Label the answers clearly so it is
obvious what answers correspond to what questions. Leave space
between each question. Please place your answers in order in the
file. Send your completed exam to margo@eecs.harvard.edu.
I will return the graded exam to you; I tend to engage in a dialog as
much as possible, so there is some educational value in reading more
than just the final number.
This exam is open text book, open source code, and open notes.
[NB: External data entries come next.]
Calculated properties

With DFT-LDA, we obtain for monoclinic Bi3La4Te (P2/c, No. 13) a calculated bandgap of 0.00 eV.
With HSE06 hybrid DFT, we obtain for tetragonal Sn2Ag5 (P4/mmm, No. 123) a calculated bandgap of 0.00 eV.
With r2SCAN meta-GGA, we obtain for monoclinic Ga4In3P6As (Cm, No. 8) (-2.25% isotropic strain within the (100) plane) (remark: doubtful) a CBM effective mass of 0.20 m0.
Calculations on Sr4SSe3 (P4/mmm) with SevenNet-0 (machine-learned potential) (remark: without LO-TO splitting) yield a highest-frequency Γ mode without LO–TO splitting of 211 cm^-1.
With r2SCAN meta-GGA, we obtain for orthorhombic Bi3CdMg3Cs (Pmm2, No. 25) a calculated minimum direct band gap of 0.751 eV.
With r2SCAN meta-GGA, we obtain for MgZnMo2O8 (P2) (+0.75% shear strain between [010] and [001]) a CBM effective mass of 1.45 m0.
Calculations on Ga3B3N4As2 (Amm2) with r2SCAN+rVV10 yield a V/N of 14.0 A^3/atom.
Calculations on monoclinic Tl3K3H4F2 (C2, No. 5) with r2SCAN meta-GGA yield a ΔHf of -0.76 eV/atom.
With PET-OMat-S (machine-learned potential), we obtain for hexagonal Au2Lu (P6/mmm, No. 191) (remark: without LO-TO splitting) a highest-frequency Γ mode without LO–TO splitting of 150 cm^-1.
With SevenNet-0 (machine-learned potential), we obtain for tetragonal Gd3O2F4 (I4/mmm, No. 139) a ΔHf of -3.55 eV/atom.
When CuAlS2 (chalcopyrite, I-42d) is measured, the refractive index is 2.4. Calculations on CuAlS2 (P63/mmc) with GGA-PBEsol yield a threshold energy for strong absorption (10 per micrometer) of 2.556 eV, a reflectance R at λ = 589 nm of 28.11 %, a real refractive index (589 nm) of 3.245, an extinction coefficient at 589 nm of 0.188, a real refractive index (193 nm) of 2.638 and an extinction coefficient at 193 nm of 1.911.
With SevenNet-l3i5 (machine-learned potential), we obtain for monoclinic AlV2O6 (C2/m, No. 12) (remark: doubtful: it relaxed to a cell whose proportions differ from the given one's by over 8%) a bulk modulus B0 of 24 GPa.
With r2SCAN meta-GGA, we obtain for tetragonal Cu3NbV2 (P4/mmm, No. 123) a V/N of 13.2 A^3/atom.
With r2SCAN meta-GGA, we obtain for cubic SnTe2 (Pa-3, No. 205) (+1.5% isotropic strain within the (111) plane) a calculated bandgap of 0.00 eV.
Calculations on Hf4C3O (R-3m) (on the lattice of Ti4C3O) with GGA-PBEsol yield a DOS near EF (about ±0.2 eV) of 0.245 states/eV per atom.
With DFT-LDA, we obtain for tetragonal IrHfSb (P-42m, No. 111) a DOS near EF (about ±0.4 eV) of 0.334 states/eV per atom.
Calculated properties

DFT-r2SCAN predicts that an H atom (neighbours Ga at 1.70 Å (which has 3 O), Ga at 1.73 Å (3 O); nearest O at 2.66 and 2.69 Å) at an O vacancy holding one H (charge 0; as H on metal; the missing O was bonded to 2 Ga and 1 Zn; nearest metals Ga at 1.8 Å, Ga at 2.0 Å, Zn at 2.4 Å, Ga at 3.6 Å and Ga at 3.7 Å) in amorphous Ga-Zn-O with Ga:Zn = 1:1 (remark: not checked against measurements; a learned potential made the glass; this form is never the stable one in HSE06) has an isotropic ¹H hyperfine coupling of 75 MHz, a principal ¹H hyperfine value (smallest in size) of 67.6 MHz, a principal ¹H hyperfine value (middle in size) of 68.6 MHz and a principal ¹H hyperfine value (largest in size) of 88.8 MHz.
HSE06 on r²SCAN+rVV10 geometries gives an isolated slab with 3 metal-atom layers built from bulk ferroelectric Pca21 ZrO$_2$ in the (111) orientation (polar axis c, bare) (remark: not checked against measurements) an energy of the crystal that it was cut from relative to the bulk monoclinic (P21/c) phase of 62.7 meV per cation and a vacuum level at the polarization's positive face minus that at its negative face of -0.85 eV.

Computed values

Ba₄PC (P2/m) by DFT (LDA) → density of states within about 0.2 eV of the Fermi level 0.488 states/eV per atom
BaPb2F6 (Immm), at 10 GPa by DFT (r2SCAN) → lattice constant a 4.112 Å, lattice constant b 5.802 Å, lattice constant c 12.25 Å, density 7.564 g/cm³, mean distance to the nearest neighbour 2.482 Å, shortest distance from Pb to its first shell of neighbours 2.470 Å
Cs₂AcLaSeS₃ (Pm) by PET-MAD-S 1.6 (machine-learned potential) → volume 34.3 Å³ per atom
orthorhombic lanthanum gallium oxide (Pnma), +1.5% (001) biaxial strain, out-of-plane dimension fixed by hybrid DFT (HSE06) → computed smallest direct gap 5.265 eV; vs experiment: unstrained LaGaO3 (Pnma): band gap = 4.4 eV
Mg₃Cu₆AlGa₂ (C2/m) by PET-OMAD-S (machine-learned potential) → bulk modulus 91 GPa
AuCuIn₂Te₄ (I-4) by hybrid DFT (HSE06) → computed smallest direct gap 0.581 eV, hole mass (harmonic mean over directions) 0.127 m_e
CaZnP (C2/m), +2% [010] uniaxial strain by hybrid DFT (HSE06) → longest distance from Ca to its first shell of neighbours 3.262 Å, mean transverse strain -0.564 %
PbCd4SeTe4 (I4/mmm) by DFT (LDA) → computed band gap 0.00 eV
Ag₂CuTaTe₄ (P-42m) by WC (remark: doubtful: it includes the strain energy of another functional's geometry) → formation energy -0.18 eV per atom
CdZn3Se3Te (Pmm2), +2.4% uniaxial strain along [010] by Stillinger-Weber (force field) → lowest optical phonon at the zone centre (negative if imaginary) 61.64 cm⁻¹
B19 VPt by LAK → formation energy -0.59 eV per atom
Ca₈SnGeP₂ (I4/mmm) by DFT (r2SCAN) → volume 29.6 Å³ per atom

Simulation summary

r²SCAN gives Li<sub>4</sub>Ge<sub>3</sub>SiO<sub>10</sub> (P1, no. 1) a pressure derivative of the band gap of 36.7 meV/GPa, a calculated V(dE_g/dV) of -2.11 eV, a calculated rate of change of the minimum vertical gap with the natural logarithm of volume of -2.11 eV and a bulk modulus under hydrostatic loading of 57.3 GPa.
r2SCAN+rVV10 predicts that GaZn<sub>2</sub>AgTe<sub>4</sub> (I-42m, no. 121) has a pressure derivative of the band gap of 88.7 meV/GPa, a calculated V(dE_g/dV) of -4.53 eV, a calculated rate of change of the minimum vertical gap with the natural logarithm of volume of -4.53 eV and a bulk modulus under hydrostatic loading of 51.1 GPa.
r2SCAN+rVV10 gives KGdTe4 (P4/nbm) a pressure derivative of the band gap of -19.2 meV/GPa, a calculated V(dE_g/dV) of 0.54 eV, a calculated rate of change of the minimum vertical gap with the natural logarithm of volume of 1.13 eV, a d(log moment)/d(log volume) of 0.01 and a bulk modulus under hydrostatic loading of 27.9 GPa.
r²SCAN gives Y6MnSi2S14 (P3) a pressure derivative of the band gap of -37.9 meV/GPa, a calculated V(dE_g/dV) of 2.70 eV, a calculated rate of change of the minimum vertical gap with the natural logarithm of volume of 2.60 eV, a d(log moment)/d(log volume) of 0.02 and a bulk modulus under hydrostatic loading of 71.4 GPa.
r²SCAN gives CrAl<sub>2</sub>S<sub>4</sub> (I-4, no. 82) a pressure derivative of the band gap of -26.4 meV/GPa, a calculated V(dE_g/dV) of 1.13 eV, a calculated rate of change of the minimum vertical gap with the natural logarithm of volume of 1.18 eV, a d(log moment)/d(log volume) of 0.09 and a bulk modulus under hydrostatic loading of 42.9 GPa.
r2SCAN+rVV10 gives C<sub>10</sub>H<sub>12</sub>O<sub>4</sub>N<sub>2</sub> (P-1, no. 2) a pressure derivative of the band gap of -138 meV/GPa, a calculated V(dE_g/dV) of 2.18 eV, a calculated rate of change of the minimum vertical gap with the natural logarithm of volume of 2.26 eV and a bulk modulus under hydrostatic loading of 15.8 GPa.
r²SCAN predicts that KHo(CO3)2 (C2/c) (remark: 4f levels left out) has a pressure derivative of the band gap of 39.2 meV/GPa, a calculated V(dE_g/dV) of -2.37 eV, a calculated rate of change of the minimum vertical gap with the natural logarithm of volume of -2.37 eV and a bulk modulus under hydrostatic loading of 60.5 GPa.
r2SCAN+U gives CrIn<sub>2</sub>F<sub>6</sub> (P-1, no. 2) a pressure derivative of the band gap of -5.5 meV/GPa, a calculated V(dE_g/dV) of 0.25 eV, a calculated rate of change of the minimum vertical gap with the natural logarithm of volume of 0.11 eV, a d(log moment)/d(log volume) of 0.03 and a bulk modulus under hydrostatic loading of 45.9 GPa.
r²SCAN gives BiZrSbO6 (P-31c) a pressure derivative of the band gap of -13.7 meV/GPa, a calculated V(dE_g/dV) of 1.83 eV, a calculated rate of change of the minimum vertical gap with the natural logarithm of volume of 1.83 eV and a bulk modulus under hydrostatic loading of 133 GPa.
r²SCAN predicts that RuSrSbO<sub>6</sub> (P312, no. 149) has a pressure derivative of the band gap of -1.6 meV/GPa, a calculated V(dE_g/dV) of 0.15 eV, a calculated rate of change of the minimum vertical gap with the natural logarithm of volume of -0.07 eV, a d(log moment)/d(log volume) of 0.05 and a bulk modulus under hydrostatic loading of 92.9 GPa.
r²SCAN gives V<sub>2</sub>GaLaO<sub>8</sub> (P-3m1, no. 164) a pressure derivative of the band gap of 21.7 meV/GPa, a calculated V(dE_g/dV) of -2.47 eV, a calculated rate of change of the minimum vertical gap with the natural logarithm of volume of -2.23 eV and a bulk modulus under hydrostatic loading of 114 GPa.
r2SCAN+rVV10 gives AuCa<sub>8</sub>Sb<sub>5</sub> (I-4, no. 82) a pressure derivative of the band gap of -16.9 meV/GPa, a calculated V(dE_g/dV) of 0.70 eV, a calculated rate of change of the minimum vertical gap with the natural logarithm of volume of 0.56 eV and a bulk modulus under hydrostatic loading of 41.7 GPa.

Simulation summary

When Ca3Au3Ga [C2/m, no. 12] is calculated with DFT (r2SCAN), the formation energy from the elements is -0.78 eV/atom.
We ran DFT (r2SCAN) on Hf2V2O8(SO4) [Cc] and found that its formation energy from the elements is -2.72 eV/atom.
We ran DFT (r2SCAN) on Pd3Bi [Pmma, no. 51] and found that its formation energy from the elements is -0.24 eV/atom.
We ran DFT (r2SCAN) on Ba6NiPtAu2 [R3, no. 146] and found that its formation energy from the elements is -0.47 eV/atom.
When La2Cu3Ge5 [Ibam, no. 72] is calculated with DFT (r2SCAN), the formation energy from the elements is -0.51 eV/atom.
We ran DFT (r2SCAN) on CdPuO4(OH)2 [P1, no. 1] and found that its formation energy from the elements is -1.51 eV/atom.
When Ca2RhPdZn [Imm2, no. 44] is calculated with DFT (r2SCAN), the formation energy from the elements is -0.61 eV/atom.
When Y2In3 [Fdd2, no. 43] is calculated with DFT (r2SCAN), the formation energy from the elements is -0.60 eV/atom.
We ran DFT (r2SCAN) on Er12Re5C15 [P-62m] and found that its formation energy from the elements is -0.54 eV/atom.
We ran DFT (r2SCAN) on ordered CaMg0.2Zn0.8 [P4/mmm, no. 123] and found that its formation energy from the elements is -0.20 eV/atom.
When MnTi5Te10 [P-1, no. 2] is calculated with r2SCAN+rVV10, the formation energy from the elements is -0.81 eV/atom.
When PtAg4Au7 [P-1] is calculated with DFT (r2SCAN), the formation energy from the elements is -0.05 eV/atom.
We ran DFT (r2SCAN) on Ta4Rh3 [P6/mmm, no. 191] and found that its formation energy from the elements is -0.41 eV/atom.
When CuPdBr4 [C2/m, no. 12] is calculated with r2SCAN+U+rVV10, the formation energy from the elements is -0.40 eV/atom.
We ran DFT (r2SCAN) on Ca2Au15In2 [R-3m, no. 166] and found that its formation energy from the elements is -0.30 eV/atom.
When MgPdSn2 [Cmcm, no. 63] is calculated with DFT (r2SCAN), the formation energy from the elements is -0.32 eV/atom.
When VCo2Zn [P4/mmm, no. 123] is calculated with DFT (r2SCAN), the formation energy from the elements is -0.11 eV/atom.
When Na3LiNiTeO6 [C2, no. 5] is calculated with r2SCAN+U, the formation energy from the elements is -1.73 eV/atom.
We ran DFT (r2SCAN) on BaRhGe2 [Cmcm, no. 63] and found that its formation energy from the elements is -0.64 eV/atom.
When NiCrO4 [C2/m] is calculated with r2SCAN+U, the formation energy from the elements is -1.54 eV/atom.
We ran r2SCAN+rVV10 on K3TaPo3Se [R3m, no. 160] and found that its formation energy from the elements is -0.84 eV/atom.
When CuAl [P4/nmm, no. 129] is calculated with DFT (r2SCAN), the formation energy from the elements is -0.14 eV/atom. In the lab, CuAl (C2/m) shows a formation enthalpy of -9.5 kcal/mol (298 K).
We ran r2SCAN+rVV10 on Ba6PN2F3 [C2/m, no. 12] and found that its formation energy from the elements is -2.08 eV/atom.
We ran DFT (r2SCAN) on MgAg2Au3 [Cmmm, no. 65] and found that its formation energy from the elements is -0.26 eV/atom.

You
may not use computers (cell phones, PDAs, or any other device that can
talk to a network)
during the exam (other than to record your answers, to view OS/161
or System/161 code, or to examine your notes or the course web site).
Please do not access the Piazza group during the exam.
You must complete the exam on your own.
Exam Policy Statement
Please do not forget to do this!
as stated above, please write the following statement and
then place your name after it, asserting that you have followed the
rules of the exam. "I have neither given nor received help on this exam
and have followed the rules as stated."
If this statement is absent, you will hear from me.
1. Retake Concept Inventory (5 points)
This is a free 5 points -- all you need to is complete the
concept inventory that you took at the beginning of the year to the best
of your ability.
You will be graded for completion, not based upon the correctness of your answers,
but if you do worse than you did in February, we'll be sad.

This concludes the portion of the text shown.